Thanks for your help.
"Gerry Myerson" <gerry@xxxxxxxxxxxxxxxxxxxxxxxxx> wrote in message
news:gerry-CD9C83.10504801082005@xxxxxxxxxxxxxxxxxxxxx
> In article <vRqGe.13124$G71.1146@xxxxxxxxxxxxxxxxxxxxxx>,
> "Sanford Geraci" <sageraci@xxxxxxxxxxx> wrote:
>
>> T is the matrix defined (i.e. for transformations). v1 and v2 are the
>> columns of T. How does one find the cononical form? I need
>> T=(Q)(J)(inv(Q), where J is the Jordan Cononical form and Q is the matrix
>> whose columns are created from the cycle of generalized eigenvectors.
>> From
>> the solutions, I can see that x and (T-lamda*I)(x) are the two
>> eigenvectors
>> in the cycle. However, I can not see how they got x=(1,0) (note: some
>> books use the notation tr(1,0) to denote a column vector!)
>
> Please don't toppost.
>
> Did you see where I wrote, toward the end of my reply, what it means
> for a vector to be a generalized eigenvector?
>
> Can you see how, if you know the matrix, the eigenvector, and the
> eigenvalue, you can use that definition to find the generalized
> eigenvector?
>
> Is there still a problem?
>
>> "Gerry Myerson" <gerry@xxxxxxxxxxxxxxxxxxxxxxxxx> wrote in message
>> news:gerry-02A78F.16045429072005@xxxxxxxxxxxxxxxxxxxxx
>> > In article <OOhGe.14476$h.1517@xxxxxxxxxxxxxxxxxxxxxx>,
>> > "Sanford Geraci" <sageraci@xxxxxxxxxxx> wrote:
>> >
>> >> Given the matrix: [v1,v2], v1=transpose(1,-1), v2=transpose(1,3), I
>> >> know
>> >> that the cycle of generalized eigenvectors is v1=(-1,-1) and v2=(1,0).
>> >> I
>> >> know that v1 is (t-lamda*I)(v2).
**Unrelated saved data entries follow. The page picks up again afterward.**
Relaxed structures: Pnma SrRuO3(100) on Pm-3m LaAlO3(110)

1 cell of SrRuO3(100) on 2 of LaAlO3(110), with [001] along [1-10]; the film is strained by −3.8% and −4.1% in the plane and +4.4% along its normal. The learned potential PET-MAD placed the film on the substrate, for up to three pairs of terminations. DFT then relaxed up to 6 Å on each side of the interface, with the rest of the substrate held and the rest of the film rigid, and the same atoms of each slab alone.

The interface (14 Al, 14 La, 72 O, 10 Ru and 10 Sr atoms), relaxed in r2SCAN+rVV10:
120
Lattice="0 5.3384 0 -7.5497 0 0 0 0 46.08" pbc="T T F"
O -5.662 4.324 6.747
O -1.887 4.324 6.747
O -7.549 2.528 7.648
O -3.774 2.528 7.648
La -3.774 5.275 7.712
La 0.001 5.275 7.712
Al -5.661 2.824 7.821
Al -1.886 2.824 7.821
O -5.661 1.278 8.956
O -1.886 1.278 8.956
O -5.662 3.895 9.273
O -1.887 3.895 9.273
Al -5.661 0.003 10.431
O -3.775 0.019 10.431
Al -1.887 0.003 10.431
O 0 0.019 10.431
La -3.777 2.647 10.457
La -0.002 2.647 10.457
O -5.662 1.38 11.725
O -1.887 1.38 11.725
O -5.66 4.064 11.839
O -1.885 4.064 11.839
La -3.775 0 13.107
La 0 0 13.107
Al -5.662 2.669 13.107
O -3.775 2.669 13.107
Al -1.887 2.669 13.107
O 0 2.669 13.107
O -5.662 1.335 14.442
O -1.887 1.335 14.442
O -5.662 4.004 14.442
O -1.887 4.004 14.442
Al -5.662 0 15.777
O -3.775 0 15.777
Al -1.887 0 15.777
O 0 0 15.777
La -3.775 2.669 15.777
La 0 2.669 15.777
O -5.662 1.335 17.111
O -1.887 1.335 17.111
O -5.662 4.004 17.111
O -1.887 4.004 17.111
La -3.775 0 18.446
La 0 0 18.446
Al -5.662 2.669 18.446
O -3.775 2.669 18.446
Al -1.887 2.669 18.446
O 0 2.669 18.446
O -5.625 1.347 19.797
O -1.924 1.346 19.797
O -5.7 4.019 19.768
O -1.85 4.019 19.768
O 0 0.1 21.123
La -3.775 2.671 21.122
La 0 2.674 21.111
O -3.775 5.245 21.118
Al -5.657 5.336 21.117
Al -1.893 5.336 21.117
O -5.758 3.978 22.424
O -1.793 3.978 22.424
O -5.566 1.305 22.488
O -1.984 1.305 22.487
La 0 0.015 23.75
La -3.775 0.002 23.806
O 0 2.51 23.756
Al -5.652 2.675 23.783
Al -1.899 2.675 23.783
O -3.775 2.836 23.751
O -5.821 4.079 25.048
O -1.73 4.079 25.048
O -5.511 1.388 25.181
O -2.039 1.388 25.181
Sr 0 2.691 26.389
O 0 0.253 26.541
O -3.775 5.055 26.463
Sr -3.775 2.602 26.615
Ru -5.657 5.318 26.592
Ru -1.893 5.318 26.592
O -5.897 3.835 27.858
O -1.653 3.835 27.858
O -5.442 1.187 28.128
O -2.108 1.187 28.128
O -3.775 2.973 29.338
Sr 0 5.268 29.262
Ru -5.659 2.656 29.424
Ru -1.891 2.656 29.424
O 0 2.347 29.505
Sr -3.775 0.049 29.615
O -5.876 4.162 30.697
O -1.674 4.162 30.697
O -5.423 1.491 31.013
O -2.127 1.491 31.013
Sr 0 2.686 32.163
Ru -5.663 0 32.291
Ru -1.888 0 32.291
O 0 0.294 32.313
O -3.775 5.043 32.27
Sr -3.775 2.651 32.42
O -5.879 3.848 33.566
O -1.671 3.848 33.566
O -5.446 1.179 33.904
O -2.104 1.179 33.904
Sr 0 5.32 35.049
O 0 2.374 35.199
Ru -5.663 2.669 35.178
Ru -1.888 2.669 35.178
O -3.775 2.964 35.157
Sr -3.775 0.017 35.307
O -5.879 4.159 36.452
O -1.671 4.159 36.452
O -5.446 1.489 36.79
O -2.104 1.489 36.79
Sr 0 2.686 37.935
O -3.775 5.043 38.043
Ru -5.663 0 38.064
Ru -1.888 0 38.064
O 0 0.294 38.085
Sr -3.775 2.651 38.193
O -5.879 3.848 39.339
O -1.671 3.848 39.339

The strained slab of Pnma SrRuO3(100) alone (30 O, 10 Ru and 10 Sr atoms), relaxed in r2SCAN+rVV10:
50
Lattice="0 5.3384 0 -7.5497 0 0 0 0 28" pbc="T T F"
O -5.548 1.491 7.133
O -2.009 1.482 7.1
Sr -0.024 2.658 7.899
O -3.788 4.934 8.045
Ru -1.917 0.005 8.186
Ru -5.612 0.078 8.287
O 0 0.177 8.313
Sr -3.753 2.55 8.462
O -5.876 3.726 9.432
O -1.681 3.737 9.458
O -5.429 1.027 9.975
O -2.116 1.107 9.968
Sr -0.02 5.201 10.888
Ru -5.682 2.632 11.103
Ru -1.896 2.629 11.128
O -3.787 2.947 11.074
O -0.008 2.308 11.207
Sr -3.766 0.008 11.401
O -5.891 4.142 12.397
O -1.675 4.146 12.422
O -5.437 1.49 12.763
O -2.123 1.488 12.756
Sr 0.001 2.676 13.871
O 0.001 0.284 14.021
O -3.774 5.033 13.979
Ru -5.662 5.328 14
Ru -1.887 5.328 14
Sr -3.774 2.641 14.129
O -5.878 3.838 15.274
O -1.67 3.838 15.274
O -5.445 1.169 15.612
O -2.104 1.169 15.612
Sr 0.001 5.31 16.757
O 0.001 2.364 16.907
Ru -5.662 2.659 16.886
Ru -1.887 2.659 16.886
O -3.774 2.954 16.865
Sr -3.774 0.007 17.015
O -5.878 4.148 18.161
O -1.67 4.148 18.161
O -5.445 1.479 18.498
O -2.104 1.479 18.498
Sr 0.001 2.676 19.644
O 0.001 0.284 19.794
O -3.774 5.033 19.752
Ru -5.662 5.328 19.773
Ru -1.887 5.328 19.773
Sr -3.774 2.641 19.902
O -5.878 3.838 21.047
O -1.67 3.838 21.047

However, how does one find v2=(1,0)
>> >> to
>> >> be
>> >> a generalized eigenvector??
>> >
>> > Your notation makes no sense.
>> >
>> > How can you have v1=transpose(1,-1) and also v1=(-1,-1)?
>> > How can you have v2=transpose(1,3) and also v2=(1,0)?
>> > How can you have v1 is (t-lambda*I)(v2) when t does not appear
>> > in either of your formulas for v1?
>> >
>> > What do you really mean?
>> >
>> > Anyway, if A is a matrix and v is a non-zero vector and c is a scalar
>> > and Av = cv and w is a non-zero vector and Aw = cw + v then w is
>> > a generalized eigenvector.
>> >
>> > --
>> > Gerry Myerson (gerry@xxxxxxxxxxxxxxx) (i -> u for email)
>
> --
> Gerry Myerson (gerry@xxxxxxxxxxxxxxx) (i -> u for email)


.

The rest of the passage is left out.